He is, one might say, a Jeff of All Trades. He's also a politically conservative Christian who's not ashamed to thank Chuck Swindoll and Dennis Prager in his liner notes.
But there's one area in which Bowders, his pedagogical inclinations notwithstanding, may be less than rock solid: spelling. According to Merrian-Webster, he has bollixed the last word in the title of his recently released all-instrumental solo album, The Pilgrimage of Thingamuhjig.
"Actually, I did wrestle with how to spell it," Bowders told me. "But it just seemed to be the best way to spell it without mispronouncing it."
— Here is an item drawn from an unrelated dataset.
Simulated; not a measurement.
{"formula": "HgP2", "space_group": "P4_32_12", "property": "point defect", "of": {"defect": "Se on P's site", "site": ["P", "8b", 0.0181, 0.0192, 0.6257]}, "method": {"name": "HSE06 supercell at one k-point, with the atoms held where r²SCAN left them after a search in PBEsol, and corrected for its size", "program": "VASP 6.6.1, with our DFT code for the band gap and the permittivities, and pydefect 0.10.1 for the correction"}, "notes": ["VASP then ran HSE06 on three of the defect's structures and on the perfect cell, with the atoms held. Those are the states that were stable in r²SCAN or might become so, and the hybrid hasn't tested any other charge. The valence-band top is the perfect cell's highest level, moved by r²SCAN's step from its k-point to the true top, and the gap of 1.8 eV is HSE06's by our DFT code. These values leave out spin–orbit coupling, which hardly changes the ground state's gap.", "Only the nearest neighbours are listed, so longer bonds may be left out.", "The remaining notes are on the crystal's structure and ground state.", "The gap in r²SCAN is typically 20 to 30% too narrow, by our tests."], "caution": "Some of these results are doubtful; see the notes after them.", "structure": {"cell": {"a": 5.291, "c": 19.747}, "sites": [["Hg", "8b", 0.1294, 0.3486, 0.2047], ["P", "8b", 0.0181, 0.0192, 0.6257], ["P", "8b", 0.1892, 0.708, 0.4343]], "relaxed_in": "r²SCAN", "starting_structure": "a guess, made by putting other elements into another crystal's structure, and relaxing or resizing it with learned potentials"}, "values": {"host_band_gap_eV": 1.82, "stable_charges": [1, -1], "transition_levels": [{"charges": "+1/-1", "above_valence_band_eV": 1.44, "below_conduction_band_eV": 0.37}]}, "ground_state": {"method": "r²SCAN", "program": "our DFT code", "energy_above_hull_meV_per_atom": 0, "magnetic_order": "none"}, "notes_on_the_results": {"notes": ["Charges from +1 to −1 were calculated, in a supercell of 96 atoms whose images lie 10.6 Å apart. There, at one mean-value k-point, away from Γ, VASP relaxed 13 defect structures with PBEsol, and then, with r²SCAN, the best at each charge that the defect held. A relaxation stops, often at its first step in the second functional, once it is predicted to gain under 4 meV more in the first or 8 meV in the second, and that gain is counted. One that runs out of steps may have up to 50 meV left. The size correction (after Kumagai and Oba) uses a static permittivity of 15.4 to 15.8 by axis. Of two sites it is on the one that is lowest at a charge of +1, by 0.19 eV in PBEsol. Its other charges were started only there, and on another site its levels may differ.", "As the Fermi level rises through the gap, the defect's charge goes from +1 to −1. (+1/−1) lies 1.44 eV above the valence-band top and 0.37 eV below the conduction-band bottom. It takes more than one electron at once (negative U), and there the charge 0 lies 0.20 eV higher.", "Counting from the valence-band top, the study from r²SCAN's energies, in the same gap, has (+1/−1) at 1.36 eV.", "At a charge of +1, it has 2 P at 2.27 to 2.34 Å, where P had 2 P at 2.17 to 2.21 Å and 2 Hg at 2.61 Å (of which 2 Hg are now 2.94 to 2.99 Å away). At a charge of −1, it has 1 P at 2.27 Å and 1 Hg at 2.76 Å, where P had 2 P at 2.17 to 2.21 Å and 2 Hg at 2.61 Å (of which 1 Hg is now 2.86 Å away and 1 P is now 3.14 Å away), and lies 1.1 Å off the site.", "Another form of this crystal is 3 meV per atom lower, so this one may be unstable to a distortion that this supercell can't hold."], "on_the_method": {"known_error": "Twenty donors' levels were 0.13 eV from measured ones on average, but the eight deeper than 0.1 eV were 0.3 off and the worst 1.2."}}, "run_times": {"this_property": ["Our DFT code, r²SCAN single point (24 atoms, 18 k-points): 10 s on 4 vCPUs (AMD EPYC).", "Our DFT code, HSE06 single point with band energies (24 atoms, 36 k-points, bands at 2 k-points): 2.8 min on 32 vCPUs (Intel Xeon).", "Our DFT code, r²SCAN single point with band energies (24 atoms, 36 k-points, bands at 4 k-points): 19 s on 4 vCPUs (AMD EPYC).", "Our DFT code, r²SCAN DFPT Γ-point phonons, permittivity and Born charges with their ground state (24 atoms, 50 k-points, further k-points of its own for the field's response): 3.1 min on 16 vCPUs (AMD EPYC).", "pydefect, finite-size charge corrections, 14 runs: 2 to 3 s each on 4 vCPUs, summing to 33 s.", "Its runs, timed or not, include those on the perfect crystal, and the semilocal search for the defect's structures."]}}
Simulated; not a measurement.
{"formula": "Mg3ZnSn3", "space_group": "Cmmm", "property": "optical response and colour of a metal", "method": {"name": "r²SCAN", "program": "dft", "known_error": "In our tests on 21 metals, its reflectance near 633 nm missed the measured one by 4 percentage points in the median, but by 19 to 28 in copper, TiN and AuAl₂, and in an earlier test by 38 in VN."}, "notes": ["The spectrum is that of independent particles, without local fields or spin–orbit coupling. The free electrons' damping isn't calculated, but taken as 0.1 eV. The transitions between bands are smeared by 0.1 eV, and their lifetimes, which would smooth peaks and dips, are left out.", "A reflectance is a flat surface's at normal incidence, and the colour is that of its mirror reflection in daylight. They and ε are means over polarisations. The film is free-standing and has that mean ε, and the sunlight is AM1.5G. The sphere is far smaller than the wavelength, and a value for a range is a mean over photon energy.", "The lowest plasmon is taken as the first energy at which ε₁ rises through zero with an ε₂ under 2, or under 5 if that zero is sharp. The strongest peak of energy loss can lie far higher. Over 8 eV ε₁ often grazes zero, so the plasmon can be many eV wide, and another zero could have counted. Its energy hasn't been tested against measurement.", "The remaining notes are on the crystal's structure and ground state.", "r²SCAN puts grey tin, the reference for Sn, about 0.1 eV per atom too far below white tin, the metal (against the real difference in Mehl et al., arXiv:2010.07168). So a metal's formation energy can be about 0.1 eV too high for each Sn atom, as our fit to measured intermetallics also finds, with a wide scatter. That changes its energy above the hull only where elemental Sn is a competing phase."], "values": {"unscreened_plasma_energy_of_free_electrons_eV": 6.85, "least_unscreened_plasma_energy_over_polarisations_eV": 6.63, "polarisation_of_plasmon_and_onset": "none, as they are those of the mean ε", "lowest_plasmon_eV": 12.8, "interband_onset_eV": null, "reflectance_percent": {"450 nm": 70, "550 nm": 68, "633 nm": 76, "650 nm": 79}, "permittivity_at_633_nm": {"ε1": -19, "ε2": 12}, "interband_ε2": {"0.5 eV": 127, "0.75 eV": 43, "1 eV": 41, "1.25 eV": 31, "1.5 eV": 20, "2 eV": 11, "3 eV": 9.2, "5 eV": 3.3}, "plasmonic_quality_−ε1/ε2_at_633_nm": 1.6, "colour_CIELAB": {"L*": 86, "a*": 4, "b*": -1, "C*": 4}, "sunlight_absorbed_by_an_opaque_piece_percent": 20, "daylight_through_a_10_nm_film_percent": 25, "width_of_hyperbolic_range_eV": 0.0, "absorption_of_a_small_sphere_in_water_um2_per_um3": {"400 to 700 nm": 14, "700 to 1350 nm": 2.0}, "mean_interband_ε2_from_800_to_2500_nm": 43}, "structure": {"cell": {"a": 8.794, "b": 9, "c": 8.261}, "sites": [["Mg", "4k", 0, 0, 0.2156], ["Mg", "8m", 0.25, 0.25, 0.2347], ["Zn", "4i", 0, 0.2593, 0], ["Sn", "4g", 0.2896, 0, 0], ["Sn", "4h", 0.258, 0, 0.5], ["Sn", "4j", 0, 0.249, 0.5]], "relaxed_in": "r²SCAN", "starting_structure": "a calculated one from the Alexandria database"}, "ground_state": {"method": "r²SCAN", "program": "dft", "energy_above_hull_meV_per_atom": 151, "magnetic_order": "none"}, "notes_on_the_results": {"notes": ["The free electrons' plasma energy is 6.85 eV (6.9 along a, 7.0 along b and 6.6 along c). With the transitions between bands, the lowest plasmon lies at 12.80 eV, where the mean ε₁ rises through zero and ε₂, with the free electrons' part, is 0.19.", "Up to 8 eV, the mean ε₂ of the transitions between bands has a local peak of 15 at 2.4 eV. It is already over 1 at 0.3 eV, the lowest energy that is looked at, so no onset is given. A clear window, in which it stays under 1 just above the plasmon, is looked for only where the plasmon lies under 5 eV.", "At 633 nm, by axis, ε is −23 + 12i along a, −26 + 15i along b and −6.6 + 8.1i along c. Depending on the polarisation, it reflects 83% along a, 84% along b and 61% along c, a contrast of 23 points.", "The absorption of a small sphere of it in water has no strong, clear peak between 0.5 and 5 eV, but rises to 82 μm² per μm³ by 5 eV. The sphere's plasmon needs ε₁ near −3.5 and a small ε₂."]}, "run_times": {"this_property": ["r²SCAN single point with independent-particle optics (14 atoms, 192 k-points, 48-point k-mesh for the optics, 178 bands, k·p interpolation between the k-points): 5.3 min on 4 vCPUs (Intel Xeon)."]}}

The album, which besides front-and-center drumming features the guitar playing of Paul Gilbert, Michael Elsner, and, on one song, Poison's Richie Kotzen, is as heavy and woofer-rattling a recording as any that has come down the 21st-century pike. But, because it has no lyrics, Bowders spells out its tale of spiritual progress in the libretto-like track annotations. They begin "As Thingamuhjig begins to logically contemplate the existential questions which relentlessly haunt him, he realizes the answers he seeks cannot be fulfilled" and end "Now, with relentless resolve, Thingamuhjig embarks on his most transforming quest yet . . . sanctification."
"I wasn't even thinking of doing a concept album," he says. "I was just making up a story about some journey that didn't really have any sort of spiritual slant to it. But the more I started writing it, I was like, 'Why would I want to fool around with anything that's just fiction for the sake of being fiction?' If I was going to write a fictitious story, I'd want it to have a more applicable purpose."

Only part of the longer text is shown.